• _Work instruction_
Take the listing and print it in full, exactly as given.

• _Dataset_
{"compound": "GaZnAgS3", "space_group": "Cm", "method": "rev-vdW-DF2", "computed band gap Eg [eV]": 0.66}
{"compound": "1T-niobium diselenide", "system": "under an applied pressure of 2 GPa", "method": "HSE06+D3(BJ)", "computed band gap Eg [eV]": 0.00, "observed": "NbSe2 (2H, P63/mmc) at ambient pressure: band gap = 0 eV (a metal, no gap)"}
{"compound": "Rb2CdZnF6", "space_group": "Fm-3m", "method": "CAM-B3LYP", "computed band gap Eg [eV]": 8.82}
{"compound": "BiAlSr2O6", "space_group": "I4/m", "method": "r2SCAN0", "computed band gap Eg [eV]": 3.56}
{"compound": "Li2ZrO3", "space_group": "C2/c", "method": "CAM-B3LYP", "computed band gap Eg [eV]": 9.42, "observed": "smallest direct gap = 5.5 eV (powder, UV-vis diffuse reflectance)"}
{"compound": "LiNbO3-type ZnSnO3", "space_group": "R3c", "method": "DFT-HSE06", "computed band gap Eg [eV]": 3.20, "observed": "band gap = 3.4 eV"}
{"compound": "Hf3Te", "space_group": "Pm-3m", "method": "optB88-vdW", "computed band gap Eg [eV]": 0.00}
{"compound": "PdPtTa2", "space_group": "Amm2", "system": "lattice fixed to that of Zr2PtPd", "method": "HISS", "computed band gap Eg [eV]": 0.00}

• _Solved problem_
{"compound": "GaZnAgS3", "space_group": "Cm", "method": "rev-vdW-DF2", "computed band gap Eg [eV]": 0.66}
{"compound": "1T-niobium diselenide", "system": "under an applied pressure of 2 GPa", "method": "HSE06+D3(BJ)", "computed band gap Eg [eV]": 0.00, "observed": "NbSe2 (2H, P63/mmc) at ambient pressure: band gap = 0 eV (a metal, no gap)"}
{"compound": "Rb2CdZnF6", "space_group": "Fm-3m", "method": "CAM-B3LYP", "computed band gap Eg [eV]": 8.82}
{"compound": "BiAlSr2O6", "space_group": "I4/m", "method": "r2SCAN0", "computed band gap Eg [eV]": 3.56}
{"compound": "Li2ZrO3", "space_group": "C2/c", "method": "CAM-B3LYP", "computed band gap Eg [eV]": 9.42, "observed": "smallest direct gap = 5.5 eV (powder, UV-vis diffuse reflectance)"}
{"compound": "LiNbO3-type ZnSnO3", "space_group": "R3c", "method": "DFT-HSE06", "computed band gap Eg [eV]": 3.20, "observed": "band gap = 3.4 eV"}
{"compound": "Hf3Te", "space_group": "Pm-3m", "method": "optB88-vdW", "computed band gap Eg [eV]": 0.00}
{"compound": "PdPtTa2", "space_group": "Amm2", "system": "lattice fixed to that of Zr2PtPd", "method": "HISS", "computed band gap Eg [eV]": 0.00}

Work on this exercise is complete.